Assigned task - When the line with "4.68 eV | - |" appears below, start repeating lines exactly, and keep going through the line with "Calculated properties"; add nothing outside that span.

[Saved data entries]

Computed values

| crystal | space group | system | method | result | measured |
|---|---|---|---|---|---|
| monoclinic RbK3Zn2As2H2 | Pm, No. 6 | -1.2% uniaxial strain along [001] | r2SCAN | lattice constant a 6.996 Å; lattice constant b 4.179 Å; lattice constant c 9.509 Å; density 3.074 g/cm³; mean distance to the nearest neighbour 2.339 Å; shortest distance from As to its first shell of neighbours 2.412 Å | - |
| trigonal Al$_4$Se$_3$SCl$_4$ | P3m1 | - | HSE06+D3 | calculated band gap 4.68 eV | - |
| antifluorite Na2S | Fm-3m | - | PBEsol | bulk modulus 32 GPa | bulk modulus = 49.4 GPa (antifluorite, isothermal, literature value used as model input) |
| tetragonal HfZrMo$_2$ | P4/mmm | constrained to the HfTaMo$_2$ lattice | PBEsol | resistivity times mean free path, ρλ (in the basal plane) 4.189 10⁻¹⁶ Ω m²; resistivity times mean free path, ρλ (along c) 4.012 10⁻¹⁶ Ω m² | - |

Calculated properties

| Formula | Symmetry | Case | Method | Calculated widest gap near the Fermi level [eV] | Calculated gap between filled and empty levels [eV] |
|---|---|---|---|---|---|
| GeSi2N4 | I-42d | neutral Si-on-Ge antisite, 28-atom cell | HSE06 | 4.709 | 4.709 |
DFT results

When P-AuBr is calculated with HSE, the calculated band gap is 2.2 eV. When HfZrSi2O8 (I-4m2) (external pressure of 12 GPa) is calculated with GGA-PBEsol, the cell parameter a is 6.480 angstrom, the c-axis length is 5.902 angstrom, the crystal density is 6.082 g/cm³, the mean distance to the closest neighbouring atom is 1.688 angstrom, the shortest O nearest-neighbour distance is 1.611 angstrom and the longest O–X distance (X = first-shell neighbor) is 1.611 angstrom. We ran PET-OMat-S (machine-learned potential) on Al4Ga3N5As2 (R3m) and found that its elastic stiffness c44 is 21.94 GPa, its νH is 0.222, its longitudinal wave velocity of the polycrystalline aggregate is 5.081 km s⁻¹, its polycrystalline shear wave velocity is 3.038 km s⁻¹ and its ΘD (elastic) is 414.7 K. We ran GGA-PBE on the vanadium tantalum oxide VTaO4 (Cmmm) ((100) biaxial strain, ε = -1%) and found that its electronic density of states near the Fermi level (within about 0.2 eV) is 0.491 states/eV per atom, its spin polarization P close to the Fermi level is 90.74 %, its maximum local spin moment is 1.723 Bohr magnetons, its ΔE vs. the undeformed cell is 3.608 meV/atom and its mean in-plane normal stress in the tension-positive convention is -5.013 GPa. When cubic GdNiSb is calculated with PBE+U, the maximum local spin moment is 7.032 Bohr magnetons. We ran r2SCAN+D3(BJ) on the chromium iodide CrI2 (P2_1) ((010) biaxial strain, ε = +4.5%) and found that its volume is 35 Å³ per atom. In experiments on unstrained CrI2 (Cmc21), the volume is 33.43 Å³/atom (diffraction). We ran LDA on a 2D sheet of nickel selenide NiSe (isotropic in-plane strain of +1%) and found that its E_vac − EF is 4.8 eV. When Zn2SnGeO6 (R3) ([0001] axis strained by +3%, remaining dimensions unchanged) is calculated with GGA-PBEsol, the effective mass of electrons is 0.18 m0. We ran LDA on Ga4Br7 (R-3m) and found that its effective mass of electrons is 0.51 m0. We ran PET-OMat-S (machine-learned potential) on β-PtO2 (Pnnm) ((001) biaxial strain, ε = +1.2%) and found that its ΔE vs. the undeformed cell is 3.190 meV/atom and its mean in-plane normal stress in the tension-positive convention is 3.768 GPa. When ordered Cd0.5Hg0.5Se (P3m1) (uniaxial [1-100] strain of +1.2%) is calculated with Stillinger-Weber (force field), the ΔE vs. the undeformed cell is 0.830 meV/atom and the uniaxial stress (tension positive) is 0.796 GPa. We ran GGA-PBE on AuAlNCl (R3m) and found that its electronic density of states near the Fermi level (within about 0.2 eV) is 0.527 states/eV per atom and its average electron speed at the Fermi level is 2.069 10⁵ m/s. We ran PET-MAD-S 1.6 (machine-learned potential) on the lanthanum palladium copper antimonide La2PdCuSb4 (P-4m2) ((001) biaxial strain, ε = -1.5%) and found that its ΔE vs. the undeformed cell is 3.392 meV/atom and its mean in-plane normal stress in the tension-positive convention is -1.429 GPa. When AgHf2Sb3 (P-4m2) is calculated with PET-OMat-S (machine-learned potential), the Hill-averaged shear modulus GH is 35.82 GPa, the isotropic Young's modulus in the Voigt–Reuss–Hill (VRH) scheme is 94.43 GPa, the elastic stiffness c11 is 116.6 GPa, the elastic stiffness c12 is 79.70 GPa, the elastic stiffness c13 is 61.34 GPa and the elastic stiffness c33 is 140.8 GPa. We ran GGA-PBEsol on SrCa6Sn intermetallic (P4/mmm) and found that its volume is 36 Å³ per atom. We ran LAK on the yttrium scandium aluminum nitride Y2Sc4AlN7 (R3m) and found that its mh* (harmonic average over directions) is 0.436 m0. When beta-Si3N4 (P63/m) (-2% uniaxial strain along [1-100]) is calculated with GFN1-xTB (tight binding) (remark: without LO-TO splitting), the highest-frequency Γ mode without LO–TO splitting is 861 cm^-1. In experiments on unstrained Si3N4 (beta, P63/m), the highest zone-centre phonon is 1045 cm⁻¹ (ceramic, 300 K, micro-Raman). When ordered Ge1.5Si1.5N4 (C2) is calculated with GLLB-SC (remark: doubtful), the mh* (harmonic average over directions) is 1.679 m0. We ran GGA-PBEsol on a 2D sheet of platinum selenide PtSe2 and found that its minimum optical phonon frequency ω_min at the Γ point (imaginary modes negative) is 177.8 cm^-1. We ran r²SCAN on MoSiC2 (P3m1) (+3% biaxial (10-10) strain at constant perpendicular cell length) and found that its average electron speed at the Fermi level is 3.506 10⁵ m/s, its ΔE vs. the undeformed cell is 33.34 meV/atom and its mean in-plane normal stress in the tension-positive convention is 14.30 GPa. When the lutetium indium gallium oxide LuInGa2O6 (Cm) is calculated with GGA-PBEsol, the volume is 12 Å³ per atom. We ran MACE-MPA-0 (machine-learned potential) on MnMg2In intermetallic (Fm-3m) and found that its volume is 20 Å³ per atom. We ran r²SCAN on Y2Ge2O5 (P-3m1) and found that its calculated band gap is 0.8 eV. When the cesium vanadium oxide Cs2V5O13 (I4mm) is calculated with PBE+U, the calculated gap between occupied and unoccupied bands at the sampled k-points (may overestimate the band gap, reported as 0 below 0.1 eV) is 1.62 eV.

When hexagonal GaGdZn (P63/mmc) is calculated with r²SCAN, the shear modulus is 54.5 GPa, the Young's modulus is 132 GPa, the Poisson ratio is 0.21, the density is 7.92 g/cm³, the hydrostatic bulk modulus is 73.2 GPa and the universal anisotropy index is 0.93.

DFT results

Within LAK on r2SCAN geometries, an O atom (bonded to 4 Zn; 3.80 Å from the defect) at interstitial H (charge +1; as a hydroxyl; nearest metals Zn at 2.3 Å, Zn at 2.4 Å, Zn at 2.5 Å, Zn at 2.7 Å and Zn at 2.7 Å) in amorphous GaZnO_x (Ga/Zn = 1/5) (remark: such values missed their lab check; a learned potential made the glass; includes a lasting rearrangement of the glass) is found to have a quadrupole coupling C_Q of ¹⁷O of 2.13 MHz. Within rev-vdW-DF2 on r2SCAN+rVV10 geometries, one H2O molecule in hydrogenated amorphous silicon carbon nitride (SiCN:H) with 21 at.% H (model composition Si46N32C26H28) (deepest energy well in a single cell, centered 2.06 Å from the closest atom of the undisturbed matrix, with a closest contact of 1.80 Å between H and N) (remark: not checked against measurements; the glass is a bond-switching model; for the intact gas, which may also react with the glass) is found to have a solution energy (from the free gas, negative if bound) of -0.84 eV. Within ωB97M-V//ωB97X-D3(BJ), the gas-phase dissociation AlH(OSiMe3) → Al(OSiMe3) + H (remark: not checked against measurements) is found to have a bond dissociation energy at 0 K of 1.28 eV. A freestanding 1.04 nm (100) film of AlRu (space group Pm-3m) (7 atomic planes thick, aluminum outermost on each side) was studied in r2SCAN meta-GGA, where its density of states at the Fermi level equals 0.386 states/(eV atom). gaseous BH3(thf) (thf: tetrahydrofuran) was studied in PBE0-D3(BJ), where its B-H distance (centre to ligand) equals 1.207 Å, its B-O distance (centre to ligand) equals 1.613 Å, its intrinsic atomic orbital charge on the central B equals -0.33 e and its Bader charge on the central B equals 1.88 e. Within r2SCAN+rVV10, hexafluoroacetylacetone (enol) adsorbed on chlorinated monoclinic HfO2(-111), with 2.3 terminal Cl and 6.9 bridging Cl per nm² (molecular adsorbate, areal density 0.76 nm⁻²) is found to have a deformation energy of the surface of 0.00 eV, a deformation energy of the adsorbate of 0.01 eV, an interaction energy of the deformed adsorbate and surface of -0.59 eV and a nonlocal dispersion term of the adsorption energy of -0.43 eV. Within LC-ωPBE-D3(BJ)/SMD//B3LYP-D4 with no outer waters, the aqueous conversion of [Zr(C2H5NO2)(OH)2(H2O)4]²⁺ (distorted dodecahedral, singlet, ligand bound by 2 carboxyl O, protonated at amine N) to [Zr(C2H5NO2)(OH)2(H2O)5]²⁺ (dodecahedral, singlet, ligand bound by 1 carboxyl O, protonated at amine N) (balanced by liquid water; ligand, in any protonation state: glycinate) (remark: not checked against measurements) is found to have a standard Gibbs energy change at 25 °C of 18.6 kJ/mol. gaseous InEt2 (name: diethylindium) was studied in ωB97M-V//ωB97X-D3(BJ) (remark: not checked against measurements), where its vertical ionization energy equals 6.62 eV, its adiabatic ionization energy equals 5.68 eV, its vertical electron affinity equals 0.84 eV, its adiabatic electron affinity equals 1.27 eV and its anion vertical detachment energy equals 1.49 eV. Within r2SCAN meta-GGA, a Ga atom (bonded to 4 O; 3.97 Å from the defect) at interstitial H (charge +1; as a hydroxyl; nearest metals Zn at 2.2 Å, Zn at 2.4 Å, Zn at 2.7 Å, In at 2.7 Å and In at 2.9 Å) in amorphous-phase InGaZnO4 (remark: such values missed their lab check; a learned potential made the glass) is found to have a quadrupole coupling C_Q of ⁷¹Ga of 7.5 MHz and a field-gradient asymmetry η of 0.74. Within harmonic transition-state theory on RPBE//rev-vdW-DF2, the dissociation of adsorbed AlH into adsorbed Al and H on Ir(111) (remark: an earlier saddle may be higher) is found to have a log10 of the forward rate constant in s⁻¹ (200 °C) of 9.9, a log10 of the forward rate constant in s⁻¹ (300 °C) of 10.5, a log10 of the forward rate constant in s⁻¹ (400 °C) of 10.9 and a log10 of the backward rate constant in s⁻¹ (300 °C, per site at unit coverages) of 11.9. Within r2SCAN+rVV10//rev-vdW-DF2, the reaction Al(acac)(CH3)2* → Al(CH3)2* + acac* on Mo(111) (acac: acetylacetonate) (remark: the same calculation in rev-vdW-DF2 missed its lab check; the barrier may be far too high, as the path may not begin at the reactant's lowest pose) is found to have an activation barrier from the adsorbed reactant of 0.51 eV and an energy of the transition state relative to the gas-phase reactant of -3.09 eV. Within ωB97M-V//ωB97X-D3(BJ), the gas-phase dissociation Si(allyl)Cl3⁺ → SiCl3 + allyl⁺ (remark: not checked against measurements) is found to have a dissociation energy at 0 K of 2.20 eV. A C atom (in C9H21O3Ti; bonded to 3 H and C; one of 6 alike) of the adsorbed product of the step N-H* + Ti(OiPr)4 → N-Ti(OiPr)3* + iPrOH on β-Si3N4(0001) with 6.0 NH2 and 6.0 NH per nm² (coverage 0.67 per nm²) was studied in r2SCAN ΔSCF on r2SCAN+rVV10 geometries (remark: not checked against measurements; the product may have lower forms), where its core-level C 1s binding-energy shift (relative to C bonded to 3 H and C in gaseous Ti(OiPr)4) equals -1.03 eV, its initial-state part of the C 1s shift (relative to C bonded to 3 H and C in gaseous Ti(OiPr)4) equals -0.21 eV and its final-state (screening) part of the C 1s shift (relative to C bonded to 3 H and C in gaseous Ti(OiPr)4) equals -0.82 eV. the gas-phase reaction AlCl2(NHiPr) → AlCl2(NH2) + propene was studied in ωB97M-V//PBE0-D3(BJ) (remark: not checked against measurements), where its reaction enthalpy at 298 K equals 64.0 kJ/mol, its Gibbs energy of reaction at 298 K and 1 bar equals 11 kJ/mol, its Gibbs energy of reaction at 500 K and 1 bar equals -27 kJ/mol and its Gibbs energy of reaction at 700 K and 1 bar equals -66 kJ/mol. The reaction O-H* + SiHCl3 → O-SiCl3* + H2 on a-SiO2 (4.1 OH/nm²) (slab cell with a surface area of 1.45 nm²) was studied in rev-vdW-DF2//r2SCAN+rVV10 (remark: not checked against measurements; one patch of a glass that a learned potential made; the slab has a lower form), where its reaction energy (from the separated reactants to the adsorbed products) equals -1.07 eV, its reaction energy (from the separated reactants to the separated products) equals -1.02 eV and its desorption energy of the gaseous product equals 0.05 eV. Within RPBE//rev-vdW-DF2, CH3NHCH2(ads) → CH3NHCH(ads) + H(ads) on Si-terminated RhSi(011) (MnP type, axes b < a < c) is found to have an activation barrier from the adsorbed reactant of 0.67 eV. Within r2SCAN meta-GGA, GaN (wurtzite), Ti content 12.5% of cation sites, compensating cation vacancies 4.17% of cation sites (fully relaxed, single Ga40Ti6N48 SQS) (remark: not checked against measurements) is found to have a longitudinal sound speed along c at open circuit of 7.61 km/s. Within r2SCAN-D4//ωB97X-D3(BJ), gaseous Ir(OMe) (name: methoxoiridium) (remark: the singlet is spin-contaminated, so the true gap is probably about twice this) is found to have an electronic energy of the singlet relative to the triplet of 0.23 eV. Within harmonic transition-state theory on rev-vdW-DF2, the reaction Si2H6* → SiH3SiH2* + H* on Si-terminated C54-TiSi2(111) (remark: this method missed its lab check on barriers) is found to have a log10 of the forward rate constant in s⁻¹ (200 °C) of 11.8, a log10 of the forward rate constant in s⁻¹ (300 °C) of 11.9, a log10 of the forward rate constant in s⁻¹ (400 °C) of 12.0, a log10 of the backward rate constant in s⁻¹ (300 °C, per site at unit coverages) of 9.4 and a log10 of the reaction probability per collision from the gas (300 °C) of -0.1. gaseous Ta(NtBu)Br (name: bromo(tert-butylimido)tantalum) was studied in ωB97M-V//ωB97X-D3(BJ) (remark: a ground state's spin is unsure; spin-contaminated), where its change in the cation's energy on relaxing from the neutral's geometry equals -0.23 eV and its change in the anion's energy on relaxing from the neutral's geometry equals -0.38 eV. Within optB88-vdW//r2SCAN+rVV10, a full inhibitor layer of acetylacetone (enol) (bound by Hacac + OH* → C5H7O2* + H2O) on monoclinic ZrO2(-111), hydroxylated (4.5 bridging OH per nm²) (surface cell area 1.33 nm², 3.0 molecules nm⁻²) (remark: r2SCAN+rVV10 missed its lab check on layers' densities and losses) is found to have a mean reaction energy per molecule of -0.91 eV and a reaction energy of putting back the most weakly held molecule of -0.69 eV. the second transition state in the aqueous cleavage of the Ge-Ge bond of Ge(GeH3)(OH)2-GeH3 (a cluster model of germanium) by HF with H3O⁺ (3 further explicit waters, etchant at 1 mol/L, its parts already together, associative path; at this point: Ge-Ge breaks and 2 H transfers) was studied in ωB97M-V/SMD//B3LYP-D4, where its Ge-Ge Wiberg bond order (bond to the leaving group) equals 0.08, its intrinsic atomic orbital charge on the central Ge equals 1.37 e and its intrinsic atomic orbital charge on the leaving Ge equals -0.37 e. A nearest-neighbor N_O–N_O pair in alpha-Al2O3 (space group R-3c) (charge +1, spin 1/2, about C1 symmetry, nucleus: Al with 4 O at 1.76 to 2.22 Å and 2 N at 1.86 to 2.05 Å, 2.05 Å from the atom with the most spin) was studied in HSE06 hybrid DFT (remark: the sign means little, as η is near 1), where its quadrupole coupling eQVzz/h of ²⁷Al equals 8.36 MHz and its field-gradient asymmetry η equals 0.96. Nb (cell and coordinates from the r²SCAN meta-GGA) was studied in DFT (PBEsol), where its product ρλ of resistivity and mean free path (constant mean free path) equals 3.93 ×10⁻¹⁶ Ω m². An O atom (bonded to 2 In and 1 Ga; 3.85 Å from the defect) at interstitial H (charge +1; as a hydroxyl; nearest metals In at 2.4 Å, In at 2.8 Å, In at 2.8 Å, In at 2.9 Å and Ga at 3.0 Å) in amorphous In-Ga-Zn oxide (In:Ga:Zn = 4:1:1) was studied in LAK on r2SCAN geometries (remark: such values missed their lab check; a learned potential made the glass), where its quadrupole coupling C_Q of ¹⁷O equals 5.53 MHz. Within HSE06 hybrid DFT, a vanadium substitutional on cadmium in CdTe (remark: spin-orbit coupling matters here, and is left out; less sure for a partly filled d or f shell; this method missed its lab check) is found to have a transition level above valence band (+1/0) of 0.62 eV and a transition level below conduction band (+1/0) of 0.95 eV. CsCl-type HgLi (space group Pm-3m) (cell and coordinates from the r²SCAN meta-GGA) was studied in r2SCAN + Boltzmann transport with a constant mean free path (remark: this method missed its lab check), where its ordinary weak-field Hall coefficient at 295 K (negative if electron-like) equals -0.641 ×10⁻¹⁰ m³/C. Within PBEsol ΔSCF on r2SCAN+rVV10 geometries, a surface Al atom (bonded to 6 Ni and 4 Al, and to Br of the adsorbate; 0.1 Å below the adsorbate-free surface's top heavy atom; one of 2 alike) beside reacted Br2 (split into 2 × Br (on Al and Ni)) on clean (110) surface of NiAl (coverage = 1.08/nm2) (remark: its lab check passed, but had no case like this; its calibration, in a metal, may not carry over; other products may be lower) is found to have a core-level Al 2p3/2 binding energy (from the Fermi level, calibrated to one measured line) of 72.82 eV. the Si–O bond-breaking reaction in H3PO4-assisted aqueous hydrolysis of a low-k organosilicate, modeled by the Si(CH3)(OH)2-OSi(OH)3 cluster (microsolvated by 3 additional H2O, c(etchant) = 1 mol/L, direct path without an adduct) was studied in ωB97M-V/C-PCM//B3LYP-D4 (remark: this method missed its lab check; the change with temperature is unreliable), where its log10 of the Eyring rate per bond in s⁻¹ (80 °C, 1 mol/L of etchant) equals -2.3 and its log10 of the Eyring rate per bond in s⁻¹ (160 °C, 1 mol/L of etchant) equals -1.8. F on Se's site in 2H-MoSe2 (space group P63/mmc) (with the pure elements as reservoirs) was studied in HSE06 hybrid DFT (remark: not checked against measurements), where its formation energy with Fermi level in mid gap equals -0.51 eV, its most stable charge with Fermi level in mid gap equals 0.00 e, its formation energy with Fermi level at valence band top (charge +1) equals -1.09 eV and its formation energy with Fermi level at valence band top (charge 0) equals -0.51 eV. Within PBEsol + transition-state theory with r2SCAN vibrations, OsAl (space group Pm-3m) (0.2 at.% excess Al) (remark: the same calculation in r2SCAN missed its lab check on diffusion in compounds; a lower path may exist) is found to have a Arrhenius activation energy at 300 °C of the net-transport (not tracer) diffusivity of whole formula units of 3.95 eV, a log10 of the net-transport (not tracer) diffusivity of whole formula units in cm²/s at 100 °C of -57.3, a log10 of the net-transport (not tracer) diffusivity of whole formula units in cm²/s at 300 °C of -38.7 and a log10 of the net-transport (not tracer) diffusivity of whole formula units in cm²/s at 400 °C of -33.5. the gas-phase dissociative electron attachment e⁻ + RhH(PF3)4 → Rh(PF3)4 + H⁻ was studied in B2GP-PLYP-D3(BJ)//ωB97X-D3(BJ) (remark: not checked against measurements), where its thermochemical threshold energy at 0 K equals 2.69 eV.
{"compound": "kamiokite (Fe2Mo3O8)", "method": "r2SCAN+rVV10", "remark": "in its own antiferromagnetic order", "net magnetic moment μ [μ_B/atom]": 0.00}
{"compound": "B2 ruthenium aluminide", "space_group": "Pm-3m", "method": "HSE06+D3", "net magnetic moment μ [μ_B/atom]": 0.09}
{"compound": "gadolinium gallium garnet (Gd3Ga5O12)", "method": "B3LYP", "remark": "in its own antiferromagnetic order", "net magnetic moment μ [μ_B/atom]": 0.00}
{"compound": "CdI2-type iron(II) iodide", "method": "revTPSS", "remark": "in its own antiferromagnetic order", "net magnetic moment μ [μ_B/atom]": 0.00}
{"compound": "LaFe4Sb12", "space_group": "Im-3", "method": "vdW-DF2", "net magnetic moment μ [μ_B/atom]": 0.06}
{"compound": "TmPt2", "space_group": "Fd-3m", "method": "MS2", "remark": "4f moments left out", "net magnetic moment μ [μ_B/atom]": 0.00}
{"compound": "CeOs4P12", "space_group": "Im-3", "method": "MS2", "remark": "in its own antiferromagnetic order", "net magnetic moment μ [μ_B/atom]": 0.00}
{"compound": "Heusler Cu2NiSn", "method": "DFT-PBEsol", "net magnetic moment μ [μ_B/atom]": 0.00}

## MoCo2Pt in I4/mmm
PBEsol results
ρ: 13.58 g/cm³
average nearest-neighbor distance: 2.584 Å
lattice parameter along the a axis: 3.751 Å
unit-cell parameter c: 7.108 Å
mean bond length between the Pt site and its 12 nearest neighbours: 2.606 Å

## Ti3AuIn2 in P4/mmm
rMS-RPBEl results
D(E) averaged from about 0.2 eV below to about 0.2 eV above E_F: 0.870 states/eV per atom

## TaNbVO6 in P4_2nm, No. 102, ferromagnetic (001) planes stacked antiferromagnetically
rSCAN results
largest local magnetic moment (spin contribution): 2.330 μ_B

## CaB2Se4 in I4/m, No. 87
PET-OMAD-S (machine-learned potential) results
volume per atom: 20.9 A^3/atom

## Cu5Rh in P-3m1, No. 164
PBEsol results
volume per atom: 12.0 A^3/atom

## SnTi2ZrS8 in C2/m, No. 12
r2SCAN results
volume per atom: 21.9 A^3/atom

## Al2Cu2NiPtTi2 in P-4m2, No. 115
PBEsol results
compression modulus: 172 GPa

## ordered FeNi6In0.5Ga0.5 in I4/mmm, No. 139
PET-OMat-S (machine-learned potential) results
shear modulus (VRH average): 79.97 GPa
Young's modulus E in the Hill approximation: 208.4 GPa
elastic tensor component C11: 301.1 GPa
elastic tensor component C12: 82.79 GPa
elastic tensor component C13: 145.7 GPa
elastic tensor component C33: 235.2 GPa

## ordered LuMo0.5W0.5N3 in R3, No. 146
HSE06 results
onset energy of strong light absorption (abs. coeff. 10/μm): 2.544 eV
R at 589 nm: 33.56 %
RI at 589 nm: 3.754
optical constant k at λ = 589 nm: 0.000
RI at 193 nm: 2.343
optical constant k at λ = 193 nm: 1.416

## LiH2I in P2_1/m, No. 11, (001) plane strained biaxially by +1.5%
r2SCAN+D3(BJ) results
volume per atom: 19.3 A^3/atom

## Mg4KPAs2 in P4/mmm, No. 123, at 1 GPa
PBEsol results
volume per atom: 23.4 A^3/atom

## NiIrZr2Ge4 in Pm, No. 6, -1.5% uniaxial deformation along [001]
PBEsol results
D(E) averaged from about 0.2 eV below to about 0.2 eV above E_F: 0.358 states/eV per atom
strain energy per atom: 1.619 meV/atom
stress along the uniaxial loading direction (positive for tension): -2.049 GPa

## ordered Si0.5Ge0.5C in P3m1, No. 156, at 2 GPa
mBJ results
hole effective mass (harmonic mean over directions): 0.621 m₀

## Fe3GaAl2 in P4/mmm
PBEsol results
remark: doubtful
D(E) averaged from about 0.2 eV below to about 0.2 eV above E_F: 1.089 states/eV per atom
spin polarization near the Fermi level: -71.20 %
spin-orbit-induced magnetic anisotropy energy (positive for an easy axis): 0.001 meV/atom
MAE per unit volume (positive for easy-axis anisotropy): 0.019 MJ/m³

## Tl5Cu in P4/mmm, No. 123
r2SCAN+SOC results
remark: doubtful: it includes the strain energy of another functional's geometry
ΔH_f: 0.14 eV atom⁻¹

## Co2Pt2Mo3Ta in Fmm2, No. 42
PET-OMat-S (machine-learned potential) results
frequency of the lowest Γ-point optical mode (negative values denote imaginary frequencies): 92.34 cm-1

Answer for the task -
| trigonal Al$_4$Se$_3$SCl$_4$ | P3m1 | - | HSE06+D3 | calculated band gap 4.68 eV | - |
| antifluorite Na2S | Fm-3m | - | PBEsol | bulk modulus 32 GPa | bulk modulus = 49.4 GPa (antifluorite, isothermal, literature value used as model input) |
| tetragonal HfZrMo$_2$ | P4/mmm | constrained to the HfTaMo$_2$ lattice | PBEsol | resistivity times mean free path, ρλ (in the basal plane) 4.189 10⁻¹⁶ Ω m²; resistivity times mean free path, ρλ (along c) 4.012 10⁻¹⁶ Ω m² | - |

Calculated properties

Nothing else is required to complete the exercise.